The OSI model services seven separate layers. An application layer services the direct interface to the user. The presentation layer formats the message to or from a network format, oftentimes implemented as message encryption and/or encoding.

The session layer creates and manages the logical link between any two devices on the network. The transport layer is responsible for providing reliable end-to-end communication. If the transport layer fails too often, perhaps the channel is too noisy or the link is bad, and it should inform the session layer to create a new link between the failing nodes.

The network layer is responsible for network routing mechanisms, leaving the responsibility of message transmission between individual devices to the data link layer.

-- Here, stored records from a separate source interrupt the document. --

Simulation summary

[RPBE] NiSe (F-43m): mean density of states in a window of roughly ±0.2 eV centred on E_F = 0.976 states/eV per atom, mean Fermi velocity ⟨v_F⟩ = 5.427 10⁵ m/s
[DFT (LDA)] monoclinic Ti4CN3 (C2/m, #12): mean density of states in a window of roughly ±0.2 eV centred on E_F = 0.364 states/eV per atom
[DFT-PBEsol] orthorhombic ordered Zr0.5Ti0.5Si0.5Ge0.5 (Pmm2, #25), +3% strain applied along the [100] axis: mean density of states in a window of roughly ±0.2 eV centred on E_F = 0.546 states/eV per atom, mean Fermi velocity ⟨v_F⟩ = 3.682 10⁵ m/s, strain energy = 6.594 meV per atom, longitudinal stress in uniaxial tension (+) or compression (−) = 4.049 GPa
[DFT-PBE] Ni4FeRu3 (R-3m), at 2.5 GPa: mean density of states in a window of roughly ±0.2 eV centred on E_F = 1.448 states/eV per atom, near-E_F spin polarization = -13.79 %, maximum local spin moment = 2.477 Bohr magnetons
[DFT-PBEsol] orthorhombic Cu2NiSn (Amm2, #38), under biaxial strain of -1% in the (001) plane: mean density of states in a window of roughly ±0.2 eV centred on E_F = 0.438 states/eV per atom, strain energy = 1.866 meV per atom, avg. in-plane stress (+ = tension) = -2.173 GPa
[DFT-r2SCAN] WMoN2 (P3m1), -2.4% biaxial strain in the (0001) plane: mean density of states in a window of roughly ±0.2 eV centred on E_F = 0.315 states/eV per atom, strain energy = 30.96 meV per atom, avg. in-plane stress (+ = tension) = -21.14 GPa
[LDA+SOC] Na3Hg (Fm-3m): mean density of states in a window of roughly ±0.2 eV centred on E_F = 0.405 states/eV per atom, mean Fermi velocity ⟨v_F⟩ = 7.724 10⁵ m/s
[DFT (LDA)] monoclinic Ga3AlN2AsP (Cm, #8), under biaxial strain of +0.75% in the (010) plane: mean density of states in a window of roughly ±0.2 eV centred on E_F = 0.098 states/eV per atom, strain energy = 1.036 meV per atom, avg. in-plane stress (+ = tension) = 1.472 GPa
[vdW-DF-cx] orthorhombic Ti3MoSi4 (Pmmm, #47): mean density of states in a window of roughly ±0.2 eV centred on E_F = 0.600 states/eV per atom
[DFT-PBEsol] orthorhombic Mn2PtNi (Pmmm, #47), under biaxial strain of +1% in the (001) plane (remark: doubtful): mean density of states in a window of roughly ±0.2 eV centred on E_F = 1.322 states/eV per atom, mean Fermi velocity ⟨v_F⟩ = 2.156 10⁵ m/s
[DFT-PBEsol] rock-salt zirconium nitride (Fm-3m, #225): mean density of states in a window of roughly ±0.2 eV centred on E_F = 0.335 states/eV per atom, mean Fermi velocity ⟨v_F⟩ = 10.17 10⁵ m/s
[rev-vdW-DF2] Nb2SSeTe2 (P3m1), on the lattice of Re2SSeTe2: mean density of states in a window of roughly ±0.2 eV centred on E_F = 1.168 states/eV per atom
[revTPSS] NbReS3Se (P3m1): mean density of states in a window of roughly ±0.2 eV centred on E_F = 0.725 states/eV per atom
[revPBE] cubic Ti3AlB (Pm-3m, #221), uniaxially strained by -3.6% along [110], zero transverse strain: mean density of states in a window of roughly ±0.2 eV centred on E_F = 0.592 states/eV per atom
[rSCAN] trigonal NbZr2O6 (P-3m1, #164): mean density of states in a window of roughly ±0.2 eV centred on E_F = 0.663 states/eV per atom
[DFT-r2SCAN] hexagonal molybdenum mononitride (MoN) (P6_3/mmc, #194), +2.4% strain applied along the [0001] axis (remark: doubtful: the average over energy may be far from the value at the Fermi level itself, and can even change the other way): mean density of states in a window of roughly ±0.2 eV centred on E_F = 0.370 states/eV per atom
[DFT-PBEsol] CoNi3Ge4 (Pm), -3.6% biaxial strain in the (001) plane, other dimensions held: mean density of states in a window of roughly ±0.2 eV centred on E_F = 0.293 states/eV per atom, strain energy = 45.27 meV per atom, avg. in-plane stress (+ = tension) = -16.86 GPa
[DFT-PBE] trigonal PtCuAl2 (P-3m1, #164): mean density of states in a window of roughly ±0.2 eV centred on E_F = 0.394 states/eV per atom, mean Fermi velocity ⟨v_F⟩ = 8.656 10⁵ m/s
[DFT-PBEsol] orthorhombic ordered Sn2.5Ge0.5C2 (Imm2, #44) (remark: doubtful: the k-mesh, or the interpolation on it, may be too coarse): mean density of states in a window of roughly ±0.2 eV centred on E_F = 0.088 states/eV per atom
[DFT-PBEsol] trigonal Ba2TiVS6 (P-3m1, #164), under biaxial strain of -1% in the (0001) plane (remark: doubtful): mean density of states in a window of roughly ±0.2 eV centred on E_F = 0.350 states/eV per atom, near-E_F spin polarization = 50.80 %
[DFT (LDA)] trigonal Ga2NSb (P3m1, #156): mean density of states in a window of roughly ±0.2 eV centred on E_F = 0.349 states/eV per atom
[LDA (VWN)] rhombohedral Cu2AsBr (R3m, #160): mean density of states in a window of roughly ±0.2 eV centred on E_F = 0.342 states/eV per atom, mean Fermi velocity ⟨v_F⟩ = 5.155 10⁵ m/s
[PW91] rhombohedral Hf2Mo2C3 (R3m, #160): mean density of states in a window of roughly ±0.2 eV centred on E_F = 0.559 states/eV per atom
[DFT-PBE] trigonal Ta2CN (P3m1, #156), under biaxial strain of -2% in the (0001) plane: mean density of states in a window of roughly ±0.2 eV centred on E_F = 0.567 states/eV per atom, mean Fermi velocity ⟨v_F⟩ = 3.597 10⁵ m/s, strain energy = 9.389 meV per atom, avg. in-plane stress (+ = tension) = -5.693 GPa
[DFT-PBEsol] ZrMoN2 (P-6m2), +1.5% biaxial strain in the (0001) plane: mean density of states in a window of roughly ±0.2 eV centred on E_F = 0.284 states/eV per atom, mean Fermi velocity ⟨v_F⟩ = 2.253 10⁵ m/s, strain energy = 8.090 meV per atom, avg. in-plane stress (+ = tension) = 8.397 GPa
[DFT-PBE] monoclinic Ag2Cu3InSn2 (Pm, #6): mean density of states in a window of roughly ±0.2 eV centred on E_F = 0.308 states/eV per atom
[DFT (LDA)] rhombohedral NiMn (R-3m, #166): mean density of states in a window of roughly ±0.2 eV centred on E_F = 1.617 states/eV per atom, mean Fermi velocity ⟨v_F⟩ = 2.878 10⁵ m/s
[PW91] tetragonal PbCuTe2 (P4/mmm, #123): mean density of states in a window of roughly ±0.2 eV centred on E_F = 0.661 states/eV per atom
[revPBE] orthorhombic BiVSe4 (Cmmm, #65): mean density of states in a window of roughly ±0.2 eV centred on E_F = 0.755 states/eV per atom, near-E_F spin polarization = 39.63 %, maximum local spin moment = 1.226 Bohr magnetons
[DFT-PBEsol] monoclinic SnPbSi (Cm, #8), fixed SnGeSi cell (remark: doubtful): mean density of states in a window of roughly ±0.2 eV centred on E_F = 0.066 states/eV per atom
[DFT-PBEsol] hexagonal Au6CSi2 (P-62m, #189), P = 12 GPa: mean density of states in a window of roughly ±0.2 eV centred on E_F = 0.406 states/eV per atom
[DFT-PBEsol] cubic Au8S (F-43m, #216): mean density of states in a window of roughly ±0.2 eV centred on E_F = 0.139 states/eV per atom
DFT (PBEsol) predicts that monoclinic Mg₅RhHg (space group No. 12) has a mean atomic volume of 20.0 Å3/atom.
r2SCANh predicts that tetragonal CaMg₂CdSe₄ (space group No. 139) has a mean atomic volume of 22.7 Å3/atom.
DFT (r2SCAN) gives a neutral vacancy on the vanadium sublattice in trigonal VHfNbC₃ (space group No. 156) (24-atom supercell) (remark: doubtful: the average over energy may be far from the value at the Fermi level itself, and can even change the other way) a near-Fermi-level density of states (DOS, window half-width ≈ 0.4 eV) of 0.300 states/eV per atom.
PET-OMAD-S (machine-learned potential) predicts that cubic Ba₃Pt₄Sn₄ (space group No. 217) has an incompressibility of 69 GPa.
DFT (PBEsol) gives trigonal CdZn₂Se₃ (space group No. 156) a computed minimum direct band gap of 0.710 eV.
hybrid DFT (HSE06) predicts that a neutral H interstitial in TlSe-type KInS₂ (32-site supercell, all Δμ = 0 relative to the elemental phases) (remark: doubtful: it includes the strain energy of another functional's geometry) has a formation energy E_f of 2.45 eV.
hybrid DFT (HSE06) predicts that neutral In on the W site in orthorhombic WInO₄ (space group No. 65) (24-atom supercell) (remark: doubtful: the average over energy may be far from the value at the Fermi level itself, and can even change the other way) has a near-Fermi-level density of states (DOS, window half-width ≈ 0.4 eV) of 0.118 states/eV per atom.
SOGGA gives a (100)-oriented film of Cu₈Al (≈8-Å-thick layer, film plane {110} in the underlying cubic frame, outermost Cu exchanged for Ni) (remark: doubtful) a near-Fermi-level density of states (DOS, window half-width ≈ 0.2 eV) of 0.820 states/eV per atom.
HISS gives Ge replacing Ga in cubic Ta₄GaTe₄Se₄ (space group No. 216) (1/4 substitution) a near-Fermi-level density of states (DOS, window half-width ≈ 0.4 eV) of 0.496 states/eV per atom.
hybrid DFT (HSE06) predicts that Se replacing O (3-fold site) in rhombohedral NaRuBi₂O₆ (space group No. 146) (1/18 substitution) has a near-Fermi-level density of states (DOS, window half-width ≈ 0.4 eV) of 0.243 states/eV per atom.
hybrid DFT (HSE06) gives a neutral vacancy on the Sr sublattice (site 2 of 2) in trigonal Sr₃ScTi₂O₉ (space group No. 164) (30-atom supercell) a near-Fermi-level density of states (DOS, window half-width ≈ 0.4 eV) of 0.420 states/eV per atom.
hybrid DFT (HSE06) gives neutral Ge on the Ni site in tetragonal Ti₂PtNiGe₂ (space group No. 115) (24-atom supercell) (remark: doubtful: the moment doesn't fit the electron count, so bands are partly filled on this k-mesh) a computed highest occupied to lowest unoccupied eigenvalue gap of 0.000 eV, a cell spin magnetic moment of 2.75 μB and a largest local spin magnetic moment μ_spin of 0.537 μB.
HLE16 gives the (112̄0) face of trigonal PbRuTeO₆ (space group No. 149) (thickness t = 10.5 Å) a magnetic moment of 0.15 Bohr magnetons per atom.
DFT (r2SCAN) gives N substituting for O (site 1 of 6) in KNaNb2O6 (space group Pm) (1 in 24) a cell spin magnetic moment of 1 μB and a largest local spin magnetic moment μ_spin of 0.664 μB.
DFT (PBEsol) predicts that Zn substituting for Ge in ScFeGe (space group I4/mmm) (1 in 10) has a lattice parameter a of 3.877 Å, a c-axis lattice parameter of 12.52 Å, an average nearest-neighbor distance at the 4-coordinate dopant site of 2.452 Å and a relative change in volume per atom of 0.250 %.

The data link layer assures peer-to-peer delivery of a message, but leaves the actual transmission of messages across the physical medium to be managed by the physical layer. And so, a message is transmit down one side of the OSI model and up the other.

A designer has the option to select protocols that have different numbers of layers implemented, and can choose to customize the remaining layers to his or her application as needed.

Most networking implementations today do not actually implement these layers wholesale, and may mix the functionality of certain layers according to the requirements of the protocols.

In fact, the OSI model is best to consider as a framework for conceptualizing the complexity and functionality of a protocol's architecture The designer should always be aware of what functionality his or her solution implements and which functionality it is consciously leaving out.